I'm curious about your opinion about the future of EJB's. With Java EE 6 we received a very powerful technology which is a CDI.
Do you think that in the future EJB 3.2 (or even in next versions) the EJB should be modified to such degree that i.e. the transactions support would become easily available not only to the EJB's but also to the CDI managed beans?
Nowadays we've got EJB interceptors and CDI interceptors and decorators. We've got SLSB, SFSB and singleton beans and on the other hand we've got request, session and conversational CDI scoped beans.
It's quite hard for the Java EE newcomers to understand that under the Java EE umbrella we've got so many technologies that somehow overlaps each other responsibilities.
How do you think this situation -- and specification -- will evolve?
And the last question (yeah, I know - it's a cliché!): if, next to you, you would have a Spring developer who is used to the Spring approach, would you try to convince him to switch to or at least take a look at the EJB's 3.1? Do you think that besides the no-vendor-locking argument, EJB's still have something to offer for such developers?

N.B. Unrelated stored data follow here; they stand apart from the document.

Relaxed structures: YbIr2

One point defect at a time was put into YbIr2: Ir-on-Yb antisite; Yb-on-Ir antisite; N interstitial. The perfect cell has 24 atoms. Its lattice was held, and the atoms relaxed.

A neutral Ir-on-Yb antisite in YbIr2 (Fd-3m), 24-atom cell, relaxed in r2SCAN (VASP):
24
Lattice="0 0 -7.4719 0 -7.4719 0 -7.4719 0 0" pbc="T T T"
Ir -1.042 -1.04 -6.676
Ir -6.555 -6.555 -6.552
Ir -2.827 -2.826 -6.572
Ir -4.738 -4.736 -6.475
Yb -1.877 -5.617 -5.596
Yb -5.618 -1.875 -5.596
Ir -4.662 -6.555 -4.659
Ir -6.556 -4.658 -4.658
Ir -0.97 -2.763 -4.599
Ir -2.767 -0.968 -4.599
Yb -7.436 -7.435 -3.777
Yb -3.707 -3.706 -3.695
Ir -2.764 -6.614 -2.772
Ir -6.615 -2.763 -2.772
Ir -1.042 -4.535 -2.699
Ir -4.538 -1.04 -2.7
Ir -1.593 -1.599 -2.149
Yb -5.618 -5.617 -1.865
Ir -0.969 -6.614 -0.977
Ir -6.614 -0.968 -0.975
Ir -2.828 -4.641 -0.914
Ir -4.642 -2.826 -0.915
Yb -0.046 -3.706 -0.035
Yb -3.707 -0.045 -0.035

A neutral Ir-on-Yb antisite in YbIr2 (Fd-3m), 24-atom cell, relaxed in PBEsol (VASP):
24
Lattice="0 0 -7.4244 0 -7.4244 0 -7.4244 0 0" pbc="T T T"
Ir -1.027 -1.026 -6.629
Ir -6.513 -6.511 -6.511
Ir -2.803 -2.801 -6.534
Ir -4.699 -4.698 -6.444
Yb -1.865 -5.581 -5.561
Yb -5.582 -1.863 -5.56
Ir -4.632 -6.511 -4.629
Ir -6.512 -4.631 -4.63
Ir -0.963 -2.748 -4.573
Ir -2.749 -0.964 -4.572
Yb -7.396 -7.394 -3.746
Yb -3.689 -3.687 -3.677
Ir -2.75 -6.569 -2.754
Ir -6.57 -2.748 -2.755
Ir -1.026 -4.513 -2.692
Ir -4.514 -1.026 -2.691
Ir -1.617 -1.611 -2.102
Yb -5.582 -5.581 -1.853
Ir -0.964 -6.569 -0.968
Ir -6.57 -0.964 -0.969
Ir -2.801 -4.607 -0.917
Ir -4.609 -2.801 -0.915
Yb -0.041 -3.687 -0.029
Yb -3.689 -0.039 -0.03

A neutral Yb-on-Ir antisite in YbIr2 (Fd-3m), 24-atom cell, relaxed in r2SCAN (VASP):
{"group": "R-3m", "cell": {"a": 10.567, "c": 12.942}, "sites": [["Ir", "9d", 0, 0.5, 0.5], ["Ir", "18f", 0, 0.2455, 0], ["Ir", "18h", 0.0826, 0.1652, 0.6745], ["Yb", "3b", 0, 0, 0.5], ["Yb", "6c", 0, 0, 0.1204], ["Yb", "18h", 0.0098, 0.5049, 0.8766]]}

A neutral Yb-on-Ir antisite in YbIr2 (Fd-3m), 24-atom cell, relaxed in PBEsol (VASP):
{"group": "R-3m", "cell": {"a": 10.5, "c": 12.859}, "sites": [["Ir", "9d", 0, 0.5, 0.5], ["Ir", "18f", 0, 0.2459, 0], ["Ir", "18h", 0.0827, 0.1653, 0.6745], ["Yb", "3b", 0, 0, 0.5], ["Yb", "6c", 0, 0, 0.1205], ["Yb", "18h", 0.0091, 0.5046, 0.8765]]}

A neutral N interstitial in YbIr2 (Fd-3m), 24-atom cell, relaxed in r2SCAN (VASP):
{"group": "R3m", "cell": {"a": 10.567, "c": 12.942}, "sites": [["Ir", "3a", 0, 0, 0.3895], ["Ir", "9b", 0.0098, 0.5049, 0.3845], ["Ir", "9b", 0.0842, 0.1683, 0.5496], ["Ir", "9b", 0.1789, 0.0895, 0.2253], ["Ir", "18c", 0.0797, 0.4117, 0.5516], ["N", "3a", 0, 0, 0.1451], ["Yb", "3a", 0, 0, 0.7526], ["Yb", "3a", 0, 0, 0.9772], ["Yb", "9b", 0.0009, 0.5005, 0.0121], ["Yb", "9b", 0.0106, 0.5053, 0.7621]]}

A neutral N interstitial in YbIr2 (Fd-3m), 24-atom cell, relaxed in PBEsol (VASP):
{"group": "R3m", "cell": {"a": 10.5, "c": 12.859}, "sites": [["Ir", "3a", 0, 0, 0.3888], ["Ir", "9b", 0.0094, 0.5047, 0.3846], ["Ir", "9b", 0.084, 0.1679, 0.5498], ["Ir", "9b", 0.1787, 0.0894, 0.2255], ["Ir", "18c", 0.0799, 0.4119, 0.5517], ["N", "3a", 0, 0, 0.1443], ["Yb", "3a", 0, 0, 0.7528], ["Yb", "3a", 0, 0, 0.9766], ["Yb", "9b", 0.0005, 0.5003, 0.0121], ["Yb", "9b", 0.0101, 0.5051, 0.7623]]}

Do you think that it's possible that the Spring and Java EE technologies would become an allies (or maybe they're already are?)

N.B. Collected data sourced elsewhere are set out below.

Relaxed structures: GdNi7O12

In GdNi7O12, one Ni atom in 14 (6-fold site) was replaced by Zn, Ge or Sn. All runs used one cell of 40 atoms, in which the atoms and the lattice relaxed.

GdNi7O12 (Im-3), spin-polarized, relaxed in PBEsol:
{"group": "Im-3", "cell": {"a": 7.105}, "sites": [["Gd", "2a", 0, 0, 0], ["Ni", "6b", 0, 0, 0.5], ["Ni", "8c", 0.25, 0.25, 0.25], ["O", "24g", 0, 0.1714, 0.3079]]}

GdNi7O12 (Im-3), spin-polarized, relaxed in HISS (doubtful):
{"group": "Im-3", "cell": {"a": 7.153}, "sites": [["Gd", "2a", 0, 0, 0], ["Ni", "6b", 0, 0, 0.5], ["Ni", "8c", 0.25, 0.25, 0.25], ["O", "24g", 0, 0.1739, 0.3105]]}

GdNi7O12 (Im-3), spin-polarized, relaxed in HSE06 (doubtful):
{"group": "Im-3", "cell": {"a": 7.177}, "sites": [["Gd", "2a", 0, 0, 0], ["Ni", "6b", 0, 0, 0.5], ["Ni", "8c", 0.25, 0.25, 0.25], ["O", "24g", 0, 0.1744, 0.3099]]}

Zn substituting for Ni (6-fold site) in GdNi7O12 (Im-3), 1 in 14, spin-polarized, relaxed in PBEsol:
{"group": "R-3", "cell": {"a": 10.133, "c": 12.246}, "sites": [["Gd", "6c", 0, 0, 0.2514], ["Ni", "3b", 0, 0, 0.5], ["Ni", "9d", 0, 0.5, 0.5], ["Ni", "9e", 0, 0.5, 0], ["Ni", "18f", 0.0011, 0.4985, 0.2497], ["O", "18f", 0.0138, 0.165, 0.4132], ["O", "18f", 0.0173, 0.1752, 0.9128], ["O", "18f", 0.0429, 0.2555, 0.7037], ["O", "18f", 0.0449, 0.255, 0.2033], ["Zn", "3a", 0, 0, 0]]}

Zn substituting for Ni (6-fold site) in GdNi7O12 (Im-3), 1 in 14, spin-polarized, relaxed in HISS:
{"group": "R-3", "cell": {"a": 10.209, "c": 12.188}, "sites": [["Gd", "6c", 0, 0, 0.2443], ["Ni", "3b", 0, 0, 0.5], ["Ni", "9d", 0, 0.5, 0.5], ["Ni", "9e", 0, 0.5, 0], ["Ni", "18f", 0.0039, 0.5001, 0.2386], ["O", "18f", 0.0163, 0.1755, 0.9085], ["O", "18f", 0.027, 0.1926, 0.4286], ["O", "18f", 0.0375, 0.2446, 0.6914], ["O", "18f", 0.0391, 0.248, 0.2089], ["Zn", "3a", 0, 0, 0]]}

Ge substituting for Ni (6-fold site) in GdNi7O12 (Im-3), 1 in 14, spin-polarized, relaxed in PBEsol:
{"group": "R-3", "cell": {"a": 10.05, "c": 12.382}, "sites": [["Gd", "6c", 0, 0, 0.2552], ["Ge", "3a", 0, 0, 0], ["Ni", "3b", 0, 0, 0.5], ["Ni", "9d", 0, 0.5, 0.5], ["Ni", "9e", 0, 0.5, 0], ["Ni", "18f", 0.0025, 0.5016, 0.2492], ["O", "18f", 0.012, 0.159, 0.9101], ["O", "18f", 0.0123, 0.1597, 0.4098], ["O", "18f", 0.046, 0.2609, 0.7043], ["O", "18f", 0.0461, 0.2652, 0.2041]]}

Sn substituting for Ni (6-fold site) in GdNi7O12 (Im-3), 1 in 14, spin-polarized, relaxed in PBEsol:
{"group": "R-3", "cell": {"a": 10.125, "c": 12.488}, "sites": [["Gd", "6c", 0, 0, 0.2595], ["Ni", "3b", 0, 0, 0.5], ["Ni", "9d", 0, 0.5, 0.5], ["Ni", "9e", 0, 0.5, 0], ["Ni", "18f", 0.0061, 0.5023, 0.2462], ["O", "18f", 0.0115, 0.1668, 0.9038], ["O", "18f", 0.0135, 0.1611, 0.4106], ["O", "18f", 0.0464, 0.2634, 0.2045], ["O", "18f", 0.0466, 0.2597, 0.7023], ["Sn", "3a", 0, 0, 0]]}

Sn substituting for Ni (6-fold site) in GdNi7O12 (Im-3), 1 in 14, spin-polarized, relaxed in HISS (doubtful):
{"group": "R-3", "cell": {"a": 10.195, "c": 12.535}, "sites": [["Gd", "6c", 0, 0, 0.2668], ["Ni", "3b", 0, 0, 0.5], ["Ni", "9d", 0, 0.5, 0.5], ["Ni", "9e", 0, 0.5, 0], ["Ni", "18f", 0.0041, 0.5036, 0.2476], ["O", "18f", 0.0159, 0.1773, 0.9163], ["O", "18f", 0.0218, 0.1797, 0.418], ["O", "18f", 0.0345, 0.2474, 0.1972], ["O", "18f", 0.0375, 0.2468, 0.696], ["Sn", "3a", 0, 0, 0]]}

Sn substituting for Ni (6-fold site) in GdNi7O12 (Im-3), 1 in 14, spin-polarized, relaxed in HSE06 (doubtful):
{"group": "R-3", "cell": {"a": 10.264, "c": 12.511}, "sites": [["Gd", "6c", 0, 0, 0.269], ["Ni", "3b", 0, 0, 0.5], ["Ni", "9d", 0, 0.5, 0.5], ["Ni", "9e", 0, 0.5, 0], ["Ni", "18f", 0.0043, 0.5032, 0.2466], ["O", "18f", 0.0177, 0.182, 0.9197], ["O", "18f", 0.0241, 0.1843, 0.4225], ["O", "18f", 0.0342, 0.2428, 0.1975], ["O", "18f", 0.0369, 0.243, 0.6953], ["Sn", "3a", 0, 0, 0]]}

Thanks in advance for your time!
OCP Java SE 6 Programmer, OCM Java SE 6 Developer, OCE Java EE 6 JSPSD, OCE Java EE 6 EJBD, OCE Java EE 6 JPAD, Spring 3.0 Core Professional.
With regards to the future of EJB see: http://www.coderanch.com/t/548607/EJB-JEE/java/EJB-CookBook-next-EJB. Part of this effort should address the "Alignment and integration with the simplifications and enhancements made by related JSRs within the Java EE 7 Platform umbrella (e.g., CDI, JMS, Bean Validation, ...)". Hopefully this will minimize the confusion of some many related approaches offered by EE. It will get better but there will always be the legacy code to deal with.

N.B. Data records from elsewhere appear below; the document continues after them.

Relaxed structures: SrMg2N2

The amount of Sb in SrMg2N2 was varied, by putting it in place of one Mg atom in cells of 45, 20 and 10 atoms. In each cell the atoms and the lattice relaxed.

SrMg2N2 (P-3m1), relaxed in PW91 (Quantum ESPRESSO):
{"group": "P-3m1", "cell": {"a": 3.635, "c": 6.385}, "sites": [["Mg", "2d", "1/3", "2/3", 0.8683], ["N", "2d", "1/3", "2/3", 0.2208], ["Sr", "1b", 0, 0, 0.5]]}

SrMg2N2 (P-3m1), relaxed in r2SCAN+SOC (VASP):
{"group": "P-3m1", "cell": {"a": 3.61, "c": 6.348}, "sites": [["Mg", "2d", "1/3", "2/3", 0.8696], ["N", "2d", "1/3", "2/3", 0.2188], ["Sr", "1b", 0, 0, 0.5]]}

Sb substituting for Mg in SrMg2N2 (P-3m1), 5.56% Sb, spin-polarized, relaxed in PBE (VASP):
{"group": "R3m", "cell": {"a": 10.987, "c": 19.347}, "sites": [["Mg", "3a", 0, 0, 0.1557], ["Mg", "3a", 0, 0, 0.821], ["Mg", "9b", 0.1026, 0.5513, 0.0682], ["Mg", "9b", 0.11, 0.2201, 0.0661], ["Mg", "9b", 0.111, 0.2219, 0.7336], ["Mg", "18c", 0.0063, 0.3363, 0.8207], ["N", "3a", 0, 0, 0.0381], ["N", "3a", 0, 0, 0.3853], ["N", "3a", 0, 0, 0.7065], ["N", "9b", 0.0915, 0.5457, 0.1791], ["N", "9b", 0.1093, 0.5546, 0.517], ["N", "9b", 0.1109, 0.5555, 0.8505], ["N", "18c", 0.0005, 0.3335, 0.7036], ["Sb", "3a", 0, 0, 0.4992], ["Sr", "9b", 0.2207, 0.4414, 0.9446], ["Sr", "9b", 0.221, 0.4419, 0.281], ["Sr", "9b", 0.2217, 0.1109, 0.9427]]}

Sb substituting for Mg in SrMg2N2 (P-3m1), 12.5% Sb, spin-polarized, relaxed in PBE (VASP):
{"group": "P3m1", "cell": {"a": 7.287, "c": 6.696}, "sites": [["Mg", "1c", "2/3", "1/3", 0.8733], ["Mg", "3d", 0.0006, 0.5003, 0.128], ["Mg", "3d", 0.1613, 0.3227, 0.8611], ["N", "1a", 0, 0, 0.7074], ["N", "1c", "2/3", "1/3", 0.2091], ["N", "3d", 0.1789, 0.3578, 0.225], ["N", "3d", 0.5005, 0.0009, 0.7877], ["Sb", "1a", 0, 0, 0.1721], ["Sr", "1b", "1/3", "2/3", 0.5089], ["Sr", "3d", 0.3409, 0.1705, 0.5079]]}

Sb substituting for Mg in SrMg2N2 (P-3m1), 25% Sb, relaxed in PBE (VASP):
10
Lattice="3.5732 0 0 -1.7866 3.0945 0 0 0 15.0917" pbc="T T T"
Mg 1.787 1.031 0.792
N 0 2.063 1.474
Sr 0 0 3.147
N 1.787 1.031 4.99
Sb 0 2.063 6.063
Mg 1.787 1.031 9.352
N 0 2.063 10.078
Sr 0 0 11.73
N 1.787 1.031 13.688
Mg 0 2.063 14.144

Sb substituting for Mg in SrMg2N2 (P-3m1), 25% Sb, relaxed in PW91 (Quantum ESPRESSO):
10
Lattice="3.5696 0 0 -1.7848 3.0914 0 0 0 15.0673" pbc="T T T"
Mg 1.785 1.03 0.792
N 0 2.061 1.475
Sr 0 0 3.141
N 1.785 1.03 4.974
Sb 0 2.061 6.059
Mg 1.785 1.03 9.34
N 0 2.061 10.068
Sr 0 0 11.711
N 1.785 1.03 13.661
Mg 0 2.061 14.117

Sb substituting for Mg in SrMg2N2 (P-3m1), 25% Sb, relaxed in r2SCAN+SOC (VASP):
10
Lattice="3.5471 0 0 -1.7735 3.0719 0 0 0 15.0719" pbc="T T T"
Mg 1.774 1.024 0.78
N 0 2.048 1.443
Sr 0 0 3.122
N 1.774 1.024 4.955
Sb 0 2.048 6.011
Mg 1.774 1.024 9.384
N 0 2.048 10.088
Sr 0 0 11.746
N 1.774 1.024 13.686
Mg 0 2.048 14.145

We should always keep an open mind with regards to new and different technology. That is part of what makes this such as interesting field to be in. EJBs are probably better integrated with other technologies than Spring. Regardless, there are many factors other than technology that goes into the decision making process. I don't see Spring and EJB so much as enemies as simply different approaches to solving a common set of problems.